U.S. Sen Jeff Flake of Arizona said there may be a contested GOP convention next month because Republicans are realizing Trump can’t win in November.
“Let’s face it: meet the old Trump, just like the new Trump. We’ve got what we’ve got. That’s not somebody who can win the White House,” said Flake.
Michael Reagan, the conservative son of former President Ronald Reagan, announced he would not vote for Trump. “My father would not vote for Donald Trump and he may even say, ‘I didn’t leave the party. The party left me.’”
Then in Iowa, State Sen. David Johnson, a lifelong Republican, changed his voter registration to “no party.” Johnson, one of the senior members of the Iowa Senate, says he has left the Republican Party due to “the racist remarks and judicial jihad” by Trump.

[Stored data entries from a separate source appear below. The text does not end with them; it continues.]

compound	space group	system	functional	remark	work function φ [eV]
Ni6SnTe2	I4mm	(100) surface, 3.7 Å film	r²SCAN	-	4.5
Ti₂WCo₃Ge₃(010) surface	Amm2, orthorhombic	5.2 Å film	GGA-PBEsol	-	4.0
CaZnAl	-	(100) film, about 9 Å thick (on the ordered crystal's own axes), with In for the outermost Al	BEEF-vdW	-	3.9
Cu3BiS4	Pmn21	(010) surface, 13.0 Å film	BEEF-vdW	-	5.0
rubidium hyperoxide(010) surface	C2/c, monoclinic	6.8 Å film	r²SCAN	-	3.6
Mg₂RhAl₃(101̄0) surface	P6₃/mmc, hexagonal	13.6 Å film	r²SCAN	-	3.8
Sr₄ZnIn	-	(110) thin film, about 8 Å thick, with Ga for the outermost In	HSE12+SOC	-	2.8
PtAu2	P-3m1	(0001) surface, 14.1 Å film	LDA	-	5.5
Sc₃Co₂Pd(110) surface	P4/mmm, tetragonal	4.4 Å film	LDA	-	3.2
Mg₄Ag₅Zn(110) surface	P4/mmm, tetragonal	6.9 Å film	vdW-DF-cx	-	3.8
PdAgZn₂(110) surface	Fm3̄m, cubic	10.8 Å film	r²SCAN	-	4.6
ZrTaW₂C₄(100) surface	P2₁/m, monoclinic	11.9 Å film	r²SCAN+SOC	-	4.8
VPtGa(110) surface	I4mm, tetragonal	9.8 Å film	LDA	-	4.8
Rb₂LaOsO₆(110) surface	Fm3̄m, cubic	9.0 Å film	GGA-PBEsol	-	3.8
Zr₂TiCu	-	(110) thin film, about 11 Å thick	r²SCAN	-	3.9
Ba3SnCl2	-	(010) film, about 10 Å thick (on the ordered crystal's own axes)	v2-sregTM	-	2.3
Sr₂CuSi(112̄0) surface	R3m, rhombohedral	10.4 Å film	MS-B86bl	-	2.6
ScGa(100) surface	Cmcm, orthorhombic	15.8 Å film	OFR2	-	3.7
Ag5Ga4	I4/mmm	(110) surface, 14.0 Å film	GAM	doubtful: the cells may differ in a second way, such as a distortion that only some of them made, so their differences needn't come from the stated change	4.1
Ca₂AgIn(110) surface	Pmma, orthorhombic	9.1 Å film	GGA-PBEsol	-	3.1
NbTi5C6	C2/m	(010) surface, 9.2 Å film	r²SCAN	-	3.7
VW₂CN₂(112̄0) surface	P6̄m2, hexagonal	5.7 Å film	HSE	-	4.8
AgSbGa₂S₅	P3m1, trigonal	atomically thin sheet, 1 layer	r²SCAN+D3(BJ)	doubtful	3.9
Pd2InAl	P4/mmm	(110) surface, 17.3 Å film	HISS	doubtful	4.7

{"compound": "K2NiF4-type Ca2SiO4", "space_group": "I4/mmm", "system": "K substituting for Ca, 1 in 10", "method": "MACE-MPA-0 (machine-learned potential)", "ΔE_sub [eV]": 3.5}
{"compound": "CrNi7", "space_group": "Fm-3m", "system": "palladium-for-nickel substitution (Pd_Ni) (next to 12 Ni), 1 of 28 replaced", "method": "GGA-PBEsol", "ΔE_sub [eV]": 0.3}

U.S. Sen. Mark Kirk of Illinois also announced he will not back Trump this fall.
“It is absolutely essential that we are guided by a commander-in-chief with a responsible and proper temperament, discretion and judgment,” said Kirk. “Our President must be fit to command the most powerful military the world has ever seen, including an arsenal of thousands of nuclear weapons. After much consideration, I have concluded that Donald Trump has not demonstrated the temperament necessary to assume the greatest office in the world.”
Kirk follows U.S. Sen. Ben Sasse of Nebraska, who is leading the GOP “never Trump” movement, in refusing to support the nominee.
In Ohio, the key battleground state for Republicans in presidential elections, both GOP Gov. John Kasich and Sen. Rob Portman have not endorsed Trump.
Kasich said yesterday that Trump owes Judge Curiel an apology. Portman says he plans to skip the national convention in his own state to concentrate on his own campaign events.
U.S. Sen. Marco Rubio said late today he will not act as a surrogate for Trump nor speak on his behalf.
In Nevada, another swing state, Gov. Brian Sandoval said he is reconsidering voting for Trump after his attack on the Hispanic judge.
“I support the Republican Party and will continue to help elect strong Republican leaders in Nevada but at this time I cannot say I will definitely vote for Mr. Trump,” said Sandoval.
Mitt Romney, the 2012 Republican presidential nominee, has called Trump “a phony, a con man and a fraud.” There is growing pressure on him to enter the presidential race as an independent candidate.
Not since Barry Goldwater in 1964 has there been a nominee who has so deeply split the Republican Party. As the presumptive nominee Trump should be gaining support from party members leading up to the convention, but there is a continuing and steady drip away from his campaign.